In the last two years, the United States-its history, assumptions, prejudices, and vocabulary-have all cracked open. A woman won a state presidential primary contest (quite a few of them, actually) for the first time in this country's history. Less than a year later, a vice-presidential candidate concluded her appearance in a national debate and immediately reached for her newborn baby. A few months after that, an African American woman moved into the White House not as an employee but as the First Lady. She is only the third First Lady in American history to have a postgraduate degree, and for most of her marriage, she has out-earned her husband.

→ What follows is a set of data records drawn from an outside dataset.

{"compound": "Sb3AlAs2P2", "space_group": "Pmm2, no. 25", "system": "(1+1) SL", "method": "DFT-PBE", "mean distance from P to its 3 nearest neighbours [Å]": 2.610}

Calculated properties

| Crystal | Space group | Theory | Result |
|---|---|---|---|
| BaAu2F12 | P-43m | DFT (r2SCAN) | average atomic basin volume of barium from Bader analysis 27.2 Å^3; average atomic basin volume of gold from Bader analysis 11.5 Å^3; average atomic basin volume of fluorine from Bader analysis 15.8 Å^3 |
| HfNiPdSn | F-43m | DFT (r2SCAN) | λ at the reflectance dip 490 nm; minimum reflectance of the dip 40 % |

Task: estimate the r²SCAN result for Ga2Ge2O7 (space group P21/c, #14).
Answer: electrons per atom (filled shells, Ge 4p) 1.0, band centre from the valence band top (filled shells, Ge 4p) -4.04 eV, electrons per atom (filled shells, O 2p) 5.0 and band centre from the valence band top (filled shells, O 2p) -2.35 eV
Simulation summary

formula; system; functional; remark; magnitude of the difference between its faces' vacuum levels [eV]; change in ionisation energy from the bare film (from the bulk band edge, mean of both faces) [eV]
slab model of the monoclinic HfO2 (011) surface (P21/c, free-standing, 8 cation layers); with 3 NH3 taken up on each face per 37 Å² cell; r2SCAN+rVV10; "not checked against measurements; sensitive to the arrangement of H"; 0.12; -1.99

DFT results

PET-OMAD-S (machine-learned potential) predicts that Fe (space group Fm-3m) (at 5 GPa) has an incompressibility of 327 GPa. Measurements on Fe (bcc, Im-3m) at ambient pressure find a bulk modulus of 168 GPa.

PBEsol gives Ge$_2$Sn$_2$S$_3$Se (space group #160) an incompressibility of 49 GPa.

PBEsol gives Ca4Zr3O10 (space group I4/mmm) a mean atomic volume of 13.9 Å^3/atom.

PBEsol gives Ni$_4$AgAl$_5$ (space group #123) an incompressibility of 154 GPa.

PBEsol gives Mo$_2$TiSi$_3$ (space group #38) (uniaxial [010] strain of +0.75%) a mean atomic volume of 14.1 Å^3/atom.

HSE06 gives EuZn (space group #123) a magnetic moment of 0.00 μB/atom.

HSE06 gives Mg$_2$La$_4$TlGaN$_2$ (space group #139) a mean atomic volume of 23.3 Å^3/atom.

r2SCAN gives Ni$_3$Ge (space group #194) (uniaxial [1$\bar{1}$00] strain of -2.4%) a mean atomic volume of 10.9 Å^3/atom.

r2SCAN gives ordered Ba$_{0.5}$Sr$_{0.5}$F (space group #166) (-1.5% equibiaxial strain in (0001)) a lowest zone-center optical phonon frequency (negative if imaginary) of 75.06 1/cm.

r2SCAN gives LaAgTe (space group #129) (uniaxial [100] strain of -0.75%) (remark: without LO-TO splitting) a highest phonon wavenumber at q = 0 (without LO–TO splitting) of 140 1/cm.

r2SCAN gives SrAg$_2$AlGe (space group #5) a cell parameter a of 6.118 Å, a b-axis length of 11.60 Å, a c-axis length of 4.219 Å, a density of 6.167 g cm⁻³, a nearest-neighbor distance averaged over all atoms of 2.760 Å and an average distance between Al and its 8 nearest neighbours of 2.875 Å.

r2SCAN predicts that Ru$_2$Co$_2$Ni (space group #10) (-2% equibiaxial strain in (001)) has a mean atomic volume of 11.8 Å^3/atom.

PBEsol gives LiAuF4 (space group C2/m) a mean electronic dielectric constant ε$_∞$ of 2.655 and a directionally averaged long-wavelength refractive index of 1.629.

HISS+SOC gives LaZnAs (space group #156) (lattice parameters set to LaAuAs values) a D(E) averaged from about 0.2 eV below to about 0.2 eV above E$_F$ of 0.106 states/eV per atom.

PBEsol gives YTa$_2$Ru$_3$ (space group #123) an incompressibility of 179 GPa.

PET-OMAD-S (machine-learned potential) gives stannite-type Cu$_2$CdSnSe$_4$ a C44 of 28.10 GPa, an isotropic Poisson ratio (VRH) of 0.351, a polycrystalline P-wave velocity of 3.846 km s⁻¹, a shear sound speed (polycrystalline) of 1.841 km s⁻¹ and a Debye temperature Θ$_D$ from the average sound velocity of 213.7 K.

DD-r2SCANH gives GaAl$_2$PAs$_2$ (space group #156) (under 2 GPa pressure) a theoretical E$_g$ of 2.03 eV.

evGW0@r2SCAN predicts that ordered Ba$_{0.8}$Sr$_{0.2}$O (space group #87) has a theoretical minimum vertical band gap of 3.539 eV.

PBEsol+SOC predicts that Fe$_2$Co (space group #164) (-3% equibiaxial strain in (0001)) has a D(E) averaged from about 0.2 eV below to about 0.2 eV above E$_F$ of 0.516 states/eV per atom, a largest on-site spin moment of 2.652 μB and a max. abs. orbital moment on a single atom of 0.071 μB.

SevenNet-l3i5+D3(BJ) (machine-learned potential) predicts that Zn$_2$TiPbO$_6$ (space group #146) has a lowest zone-center optical phonon frequency (negative if imaginary) of 97.32 1/cm.

PBEsol+DMFT predicts that MgZrFe4 (space group F-43m) has a largest paramagnetic-state d-shell local moment at long times of 1.289 μB, a largest instantaneous d-shell magnetic moment of 2.141 μB and an effective mass enhancement of 2.994.

LDA gives FeGa2Si (space group P63/mmc) a theoretical E$_g$ of 0.00 eV.

BEEF-vdW predicts that W$_2$Cu (space group #164) has a lowest zone-center optical phonon frequency (negative if imaginary) of 66.49 1/cm.

TASK gives AlSb (under biaxial strain of +2.4% in the (110) plane, other dimensions fixed) a theoretical minimum vertical band gap of 2.387 eV. When unstrained AlSb (F-43m) is measured, the smallest direct gap is 2.3 eV (300 K).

In Big Girls Don't Cry, Rebecca Traister, a Salon.com columnist whose election coverage garnered much attention, makes sense of this moment in American history, in which women broke barriers and changed the country's narrative in completely unexpected ways: How did the volatile, exhilarating events of the 2008 election fit together? What lessons can be learned from these great political upheavals about women, politics, and the media?
In an utterly engaging, razor-sharp narrative interlaced with her first-person account of being a young woman navigating this turbulent and exciting time, Traister explores how-thanks to the campaigns of Hillary Clinton and Sarah Palin, and the history-making work and visibility of Michelle Obama, Tina Fey, Rachel Maddow, Katie Couric, and others-women began to emerge stronger than ever on the national stage.